I don't need justification, or to attach made-up meanings, to things I want.
I can just buy it.
You can too.

That's my sentiment too.

If I were to wait for someone to buy me jewellery, I would be waiting forever!

DK :))
 
Some days i feel like the only person i know with no ER
Its not the money or the wedding
i just want a ring from Gary

Aww I promise you that you are not the only person without a ring who is in a committed relationship. But you should get a ring since you want one! If you give us your budget we can maybe help you find your dream ring! Who needs Gary on board if he doesn't want to take part in it but better even if he does. Have you shared with him how much it would mean to you? Tell him you will find the ring but can he contribute to the budget for it?

((((HUGS))))) @Daisys and Diamonds. We can help you find the ring you are dreaming of with Gary's help or not.
 
Have you ever told Gary how you feel about it & suggested he buys you something? It doesn't have to be expensive or flashy, as long as it comes from HIM. And if he says nah, waste of money, go buy one for yourself :appl:

I've already told you my bestie in Wellington wears a ring full of different colour sapphires that her partner bought for her, as they have both been married twice before & are hesitant to do it again, though they're fully committed & own a house together.

When I was with my ex in Wellington, I wore a ring on my ring finger. It was a wide, heavy 18ct yellow gold band full of diamonds from Partridge Jewellers on Lambton Quay & i adored it (sadly no pics). I was happy to wear it as a compromise, as I had refused a proposal. Turned out he was a bit of a b@stard & my gut feelings were right :lol:

My forever bestie here in the UK has never been married & hasn't any children. She has lived with her gorgeous man for 12 years now, but he is reluctant to marry due to watching his parents acrimonious divorce when he was 19. It was nasty & really upset him.

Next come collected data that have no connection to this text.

Relaxed structures from a DFT study of interstitial Zn in AlN (P63mc)

They can include metastable forms and reference structures, such as a clean host or a free molecule. Learned potentials proposed many of the starting structures, and made any amorphous part.

A periodic cell (Al78N78Zn), relaxed in r2SCAN:
157
Lattice="10.8748 2.6908 4.9791 6.2141 5.3816 -9.9581 -1.5535 8.0724 9.9581" pbc="T T T"
Zn 6.228 6.015 -8.743
Al 7.942 6.291 -7.177
N 6.223 7.148 -7.214
N 10.903 6.279 -5.549
N 4.542 6.238 -5.363
N 7.891 6.23 -5.347
Al 6.215 7.183 -5.11
Al 12.451 7.185 -4.973
Al 4.643 4.45 -4.904
Al 9.395 7.196 -4.878
N 6.211 7.18 -3.12
N 12.434 7.186 -3.067
N 10.868 9.883 -3.073
N 13.974 9.864 -3.076
N 4.662 4.466 -3.03
N 7.776 4.453 -3.014
N 9.362 7.197 -3.006
N 15.54 7.225 -3.033
N 7.784 9.876 -3.042
Al 3.108 3.579 -2.479
Al 6.209 3.567 -2.468
Al 4.669 6.288 -2.514
Al 7.759 6.293 -2.534
Al 10.895 6.277 -2.453
Al 13.982 6.285 -2.493
Al 6.211 8.959 -2.515
Al 9.326 8.991 -2.452
Al 12.404 8.983 -2.483
Al 15.372 8.986 -2.214
N 3.1 3.578 -0.582
N 6.197 3.573 -0.588
N 4.66 6.276 -0.6
N 7.759 6.299 -0.628
N 10.883 6.274 -0.551
N 13.981 6.281 -0.605
N 6.209 8.972 -0.598
N 9.314 8.987 -0.566
N 12.401 8.984 -0.582
N 4.665 11.646 -0.633
N 7.759 11.67 -0.572
N 10.867 11.665 -0.578
N 13.972 11.656 -0.574
Al 7.733 4.511 -0.066
Al 6.195 12.617 -0.053
Al 3.119 1.783 -0.015
Al 4.65 4.486 -0.006
Al 10.883 4.481 0.013
Al 3.105 7.16 -0.01
Al 6.207 7.182 -0.019
Al 9.302 7.186 -0.026
Al 12.444 7.19 -0.004
Al 4.662 9.875 -0.015
Al 7.749 9.877 0.001
Al 10.857 9.876 0.022
Al 9.314 12.564 0.012
Al 12.418 12.561 0.012
Al 13.914 9.887 0.097
N 7.699 4.527 1.805
N 3.123 1.789 1.917
N 1.533 4.452 1.908
N 4.642 4.487 1.899
N 3.108 7.17 1.888
N 6.203 7.189 1.888
N 9.298 7.188 1.871
N 12.447 7.189 1.886
N 4.665 9.888 1.896
N 7.758 9.878 1.907
N 10.866 9.864 1.922
N 9.323 12.563 1.918
N 12.415 12.556 1.914
N 15.511 12.551 1.923
N 10.876 4.47 1.966
N 13.947 9.883 1.97
N 6.22 12.607 1.956
Al 9.199 3.55 2.297
Al 10.87 6.345 2.413
Al 3.104 3.589 2.505
Al 6.2 3.602 2.484
Al 1.565 6.262 2.476
Al 4.659 6.282 2.483
Al 7.751 6.285 2.469
Al 3.118 8.963 2.468
Al 6.21 8.973 2.489
Al 9.306 8.971 2.495
Al 12.416 8.967 2.526
Al 4.663 11.648 2.544
Al 7.778 11.659 2.508
Al 10.872 11.658 2.51
Al 13.968 11.672 2.529
Al 12.436 14.348 2.502
Al 9.352 14.356 2.505
N 9.128 3.565 4.118
Al 10.871 4.373 4.243
N 10.87 6.259 4.304
N 3.101 3.583 4.411
N 6.185 3.595 4.391
N 1.582 6.28 4.37
N 4.662 6.283 4.386
N 7.761 6.277 4.375
N 9.326 8.941 4.398
N 12.416 8.938 4.417
N 3.13 8.966 4.36
N 6.219 8.97 4.39
N 7.784 11.64 4.411
N 4.666 11.667 4.431
N 10.877 11.653 4.41
N 13.974 11.658 4.419
N 12.448 14.352 4.406
N 0 3.691 4.507
Al 7.754 4.481 4.949
Al 1.586 9.873 4.923
Al 14.013 15.312 4.924
Al 1.568 4.51 5.028
Al 4.651 4.496 4.984
Al 9.335 7.129 4.971
Al 12.405 7.128 4.985
Al 3.115 7.183 4.974
Al 6.216 7.173 4.974
Al 7.78 9.845 4.986
Al 4.668 9.857 4.987
Al 10.873 9.853 4.99
Al 9.329 12.556 5
Al 12.431 12.562 4.994
Al 6.243 12.511 5.066
N 0.008 7.126 6.809
N 1.619 9.898 6.791
N 9.337 7.138 6.877
N 3.106 7.184 6.879
N 6.218 7.17 6.876
N 4.671 9.856 6.878
N 7.776 9.855 6.887
N 10.879 9.859 6.89
N 9.327 12.557 6.904
N 12.43 12.561 6.894
Al 0.118 8.924 7.283
Al 1.557 6.281 7.485
Al 4.658 6.289 7.478
Al 7.765 6.277 7.479
Al 9.327 8.943 7.452
Al 3.118 8.974 7.474
Al 6.215 8.96 7.464
Al 7.783 11.646 7.496
Al 10.88 11.652 7.476
Al 10.875 6.303 7.596
N 0.19 8.945 9.104
N 9.313 8.959 9.339
N 3.133 8.972 9.377
N 6.208 8.961 9.355
N 7.773 11.661 9.402
N 10.88 11.652 9.387
Al 7.766 9.839 9.917
Al 10.882 9.826 9.91
Al 9.301 7.189 10
Al 4.671 9.865 9.967
N 7.763 9.822 11.792
N 4.677 9.874 11.868
Al 9.322 8.963 12.42

A periodic cell (Al78N78Zn, charge -1, atomic moments summing to 0.4 μB), relaxed in r2SCAN:
157
Lattice="10.8748 2.6908 4.9791 6.2141 5.3816 -9.9581 -1.5535 8.0724 9.9581" pbc="T T T"
Al 7.745 6.416 -7.194
N 4.651 6.287 -5.517
N 10.884 6.284 -5.533
N 7.77 6.449 -5.332
Al 12.457 7.181 -4.967
Al 4.594 4.497 -4.886
Al 6.171 7.223 -4.883
Al 9.368 7.226 -4.889
N 7.772 9.787 -3.166
N 7.757 4.493 -3.105
N 12.417 7.192 -3.069
N 10.874 9.877 -3.066
N 13.991 9.857 -3.069
N 4.627 4.507 -3.003
N 6.176 7.185 -3.004
N 9.348 7.193 -3.012
N 15.502 7.171 -3.012
Al 6.216 3.59 -2.515
Al 7.764 6.277 -2.512
Al 10.883 6.296 -2.455
Al 13.951 6.296 -2.471
Al 6.21 8.978 -2.481
Al 12.429 8.976 -2.471
Al 3.099 3.585 -2.449
Al 4.637 6.289 -2.434
Al 9.324 8.975 -2.449
Al 15.542 8.966 -2.447
N 1.585 1.02 -0.856
N 4.556 11.55 -0.879
N 7.914 11.565 -0.89
N 3.108 3.574 -0.553
N 6.209 3.578 -0.594
N 7.761 6.286 -0.59
N 10.864 6.298 -0.574
N 13.938 6.301 -0.576
N 6.221 8.996 -0.583
N 9.311 8.977 -0.554
N 12.413 8.976 -0.567
N 10.862 11.673 -0.566
N 13.953 11.653 -0.598
N 4.657 6.285 -0.546
Al 10.838 4.501 -0.053
Al 3.073 1.751 -0.001
Al 1.546 4.46 0.016
Al 4.665 4.477 -0.001
Al 7.754 4.491 -0.016
Al 3.103 7.172 0.023
Al 6.22 7.199 0
Al 9.306 7.185 0.013
Al 12.401 7.183 0.033
Al 4.674 9.907 -0.015
Al 7.758 9.93 0.007
Al 10.859 9.88 0.026
Al 13.961 9.87 0.027
Al 9.244 12.536 0.018
Al 12.41 12.556 0.025
Zn 6.107 12.64 1.13
N 10.824 4.508 1.823
N 15.525 12.486 1.819
N 3.069 1.777 1.928
N 1.556 4.486 1.921
N 4.668 4.487 1.896
N 7.754 4.495 1.893
N 3.106 7.177 1.92
N 6.217 7.207 1.903
N 9.316 7.181 1.919
N 12.413 7.166 1.935
N 4.661 9.922 1.913
N 7.778 9.893 1.933
N 10.875 9.87 1.929
N 13.958 9.862 1.929
N 9.333 12.548 1.945
N 12.438 12.565 1.925
N 0.007 1.805 1.95
Al 3.125 3.587 2.482
Al 6.214 3.588 2.495
Al 9.309 3.592 2.475
Al 1.557 6.276 2.498
Al 4.678 6.282 2.472
Al 7.761 6.287 2.493
Al 10.855 6.267 2.517
Al 3.119 8.981 2.474
Al 6.217 9.005 2.505
Al 9.318 8.972 2.513
Al 12.415 8.962 2.521
Al 10.887 11.665 2.523
Al 13.98 11.653 2.514
Al 9.306 14.341 2.518
Al 12.421 14.365 2.515
Al 7.803 11.662 2.65
Al 4.543 11.647 2.73
N 6.165 12.61 2.955
N -0.02 3.595 4.367
N 3.149 3.602 4.375
N 6.227 3.592 4.397
N 9.332 3.582 4.371
N 10.874 6.233 4.422
N 1.555 6.268 4.413
N 4.687 6.275 4.363
N 7.772 6.268 4.396
N 9.338 8.941 4.417
N 3.114 8.96 4.358
N 6.216 8.977 4.414
N 12.427 8.954 4.42
N 13.994 11.649 4.417
N 10.912 11.663 4.426
N 12.467 14.374 4.419
N 4.519 11.591 4.604
N 7.883 11.601 4.562
Al 1.56 4.436 4.923
Al 3.143 7.18 4.919
Al 1.586 9.889 4.938
Al 6.204 12.569 4.876
Al 10.93 4.374 5
Al 4.682 4.498 4.985
Al 7.792 4.468 4.984
Al 9.332 7.147 4.99
Al 6.225 7.173 4.98
Al 7.791 9.832 5.041
Al 10.878 9.865 5
Al 9.37 12.563 5.047
Al 12.456 12.579 4.996
Al 14.121 15.252 5.014
Al 4.643 9.823 5.055
N 3.17 7.202 6.789
N 1.612 9.9 6.809
N 0.006 7.166 6.933
N 6.219 7.165 6.878
N 9.312 7.179 6.894
N 4.664 9.837 6.935
N 7.766 9.838 6.933
N 10.874 9.866 6.911
N 9.35 12.574 6.939
N 12.428 12.566 6.905
Al 1.691 6.192 7.251
Al 0.004 9.105 7.278
Al 7.75 11.672 7.418
Al 4.667 6.287 7.49
Al 7.76 6.266 7.468
Al 10.863 6.286 7.461
Al 6.208 8.947 7.493
Al 3.105 8.959 7.478
Al 9.32 8.964 7.491
Al 10.886 11.661 7.495
Al 0.027 7.138 9.004
N 7.746 11.674 9.322
N 3.085 8.951 9.377
N 6.192 8.954 9.376
N 9.315 8.974 9.402
N 10.879 11.656 9.406
Al 9.302 7.147 9.911
Al 7.724 9.893 9.9
Al 4.638 9.856 9.962
Al 10.876 9.862 9.96
N 7.707 9.899 11.774
N 4.64 9.865 11.871
Al 9.191 8.894 12.24

A periodic cell (Al78N78Zn, charge +1, atomic moments summing to 0.7 μB), relaxed in r2SCAN:
157
Lattice="10.8748 2.6908 4.9791 6.2141 5.3816 -9.9581 -1.5535 8.0724 9.9581" pbc="T T T"
Zn 6.228 5.933 -8.863
N 6.219 7.157 -7.435
Al 7.907 6.309 -7.211
N 10.886 6.276 -5.54
N 7.848 6.247 -5.38
N 4.581 6.253 -5.395
Al 6.213 7.183 -5.029
Al 12.43 7.179 -4.96
Al 4.653 4.461 -4.903
Al 9.374 7.19 -4.881
N 6.213 7.174 -3.084
N 12.432 7.182 -3.054
N 15.552 7.231 -3.065
N 10.87 9.877 -3.067
N 13.974 9.868 -3.065
N 4.664 4.47 -3.027
N 7.776 4.46 -3.009
N 9.353 7.184 -3.003
N 7.78 9.86 -3.048
Al 3.111 3.586 -2.467
Al 6.211 3.571 -2.456
Al 4.665 6.284 -2.487
Al 7.762 6.286 -2.498
Al 13.984 6.286 -2.486
Al 6.213 8.957 -2.492
Al 9.329 8.981 -2.454
Al 12.408 8.982 -2.474
Al 10.89 6.272 -2.44
Al 15.401 9.002 -2.248
N 1.668 0.871 -0.752
N 3.095 3.577 -0.572
N 6.198 3.575 -0.572
N 4.656 6.275 -0.58
N 7.758 6.288 -0.597
N 13.993 6.284 -0.595
N 6.211 8.967 -0.583
N 9.32 8.979 -0.566
N 12.413 8.982 -0.576
N 4.662 11.633 -0.62
N 7.785 11.647 -0.586
N 10.873 11.661 -0.576
N 13.977 11.655 -0.57
N 10.884 6.27 -0.528
Al 6.239 12.534 -0.072
Al 3.118 1.79 0.012
Al 1.54 4.462 0.017
Al 4.649 4.486 0.009
Al 7.736 4.502 -0.03
Al 10.88 4.482 0.041
Al 3.102 7.164 0.008
Al 6.205 7.176 0.002
Al 9.3 7.186 -0.015
Al 12.45 7.193 -0.001
Al 4.659 9.854 0.002
Al 7.761 9.859 0.01
Al 10.864 9.872 0.024
Al 9.327 12.559 0.016
Al 12.422 12.554 0.015
Al 13.932 9.884 0.089
N 3.117 1.793 1.927
N 1.538 4.466 1.914
N 4.643 4.486 1.912
N 7.712 4.511 1.853
N 3.106 7.173 1.905
N 6.203 7.186 1.905
N 9.287 7.202 1.88
N 12.456 7.199 1.889
N 4.66 9.882 1.908
N 7.751 9.886 1.912
N 10.864 9.864 1.924
N 12.414 12.546 1.916
N 15.519 12.542 1.923
N 6.2 12.615 1.919
N 9.316 12.562 1.92
N 10.874 4.482 2.037
N 13.959 9.879 1.964
Al 9.197 3.532 2.348
Al 10.869 6.4 2.405
Al 3.102 3.594 2.514
Al 6.191 3.594 2.499
Al 1.561 6.27 2.492
Al 4.657 6.281 2.497
Al 7.749 6.287 2.487
Al 3.112 8.963 2.488
Al 6.209 8.972 2.502
Al 9.301 8.986 2.505
Al 12.421 8.979 2.529
Al 4.661 11.641 2.545
Al 7.77 11.667 2.511
Al 10.865 11.655 2.514
Al 13.97 11.666 2.529
Al 12.415 14.329 2.494
Al 9.34 14.353 2.516
Al 10.867 4.474 4.135
N 9.197 3.562 4.219
N 10.869 6.307 4.308
N 3.105 3.579 4.417
N 6.198 3.588 4.404
N 1.574 6.275 4.389
N 4.665 6.28 4.396
N 7.766 6.274 4.39
N 3.123 8.968 4.382
N 6.217 8.971 4.401
N 9.316 8.958 4.407
N 12.415 8.953 4.421
N 4.665 11.669 4.429
N 7.768 11.654 4.411
N 10.864 11.653 4.415
N 13.97 11.658 4.422
N 12.414 14.332 4.398
N 0.001 3.647 4.478
Al 13.962 15.23 4.907
Al 1.564 4.494 5.021
Al 4.654 4.492 4.993
Al 7.752 4.486 4.978
Al 3.117 7.179 4.982
Al 6.216 7.175 4.986
Al 9.322 7.156 4.984
Al 1.583 9.874 4.951
Al 4.667 9.859 4.997
Al 7.77 9.858 4.999
Al 10.867 9.859 5.002
Al 12.417 12.544 5.002
Al 9.319 12.555 5.012
Al 6.231 12.524 5.068
N 0.01 7.128 6.844
N 1.603 9.888 6.834
N 3.11 7.181 6.885
N 6.218 7.174 6.886
N 9.331 7.155 6.884
N 4.67 9.861 6.89
N 7.773 9.865 6.902
N 10.877 9.866 6.905
N 9.324 12.556 6.918
N 12.428 12.564 6.903
Al 0.118 8.91 7.334
Al 1.574 6.262 7.471
Al 4.662 6.285 7.482
Al 7.765 6.284 7.486
Al 3.125 8.97 7.481
Al 6.216 8.964 7.476
Al 9.323 8.955 7.47
Al 7.78 11.651 7.514
Al 10.876 11.657 7.496
Al 10.873 6.308 7.564
N 3.115 8.968 9.384
N 6.206 8.961 9.372
N 9.317 8.958 9.364
N 7.775 11.661 9.43
N 10.875 11.657 9.415
Al 7.764 9.837 9.939
Al 10.882 9.831 9.932
Al 9.309 7.176 9.996
Al 4.662 9.862 9.974
N 7.758 9.819 11.827
N 4.665 9.869 11.874
Al 9.322 8.947 12.426

A periodic cell (Al78N78Zn, charge -1, atomic moments summing to 0.4 μB), relaxed in r2SCAN:
157
Lattice="10.8748 2.6908 4.9791 6.2141 5.3816 -9.9581 -1.5535 8.0724 9.9581" pbc="T T T"
Al 7.722 6.315 -7.459
N 4.682 6.297 -5.563
N 7.747 6.295 -5.54
N 10.849 6.281 -5.543
Al 4.671 4.496 -4.987
Al 7.766 4.49 -4.966
Al 12.409 7.164 -4.955
Al 6.212 7.185 -4.856
Al 9.297 7.186 -4.946
N 6.205 9.044 -4.535
N 4.664 4.473 -3.096
N 7.789 4.46 -3.06
N 12.418 7.169 -3.054
N 10.9 9.856 -3.051
N 13.99 9.865 -3.084
N 9.32 7.172 -3.037
N 15.506 7.179 -3.042
N 6.211 7.055 -2.933
N 7.901 9.93 -2.835
Al 6.203 8.973 -2.592
Al 3.138 3.554 -2.547
Al 6.219 3.586 -2.491
Al 10.873 6.264 -2.467
Al 13.97 6.274 -2.462
Al 12.453 8.966 -2.476
Al 15.571 9.005 -2.498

So.... she took some old pieces of her grandmothers that weren't to her taste & had a goldsmith work his magic. Now on her ring finger she has a really unique Tanzanite & diamond ring, all swirled in platinum bubbles. He partner adores it & has no issue with her wearing a ring to symbolise that she is in a healthy, committed relationship.
 
Some days i feel like the only person i know with no ER
Its not the money or the wedding
i just want a ring from Gary

I completely get this, @Daisys and Diamonds. It's not the ring, per se. It's the ring....from Gary.

Have you spoken to him about this? About wanting a little more security? Some obvious sign that he's chosen you for all time? That you're in a partnership? That he values you enough to 'put a ring on it' - official piece of paper or no official piece of paper.

I know how much you do for him and it doesn't seem unreasonable to want some tangible sign that the commitment runs both ways. I know the ring is only supposed to be symbolic of the commitment - and it's the commitment that's the big deal - I mean, I get it. But romantic gestures mean something. They just do.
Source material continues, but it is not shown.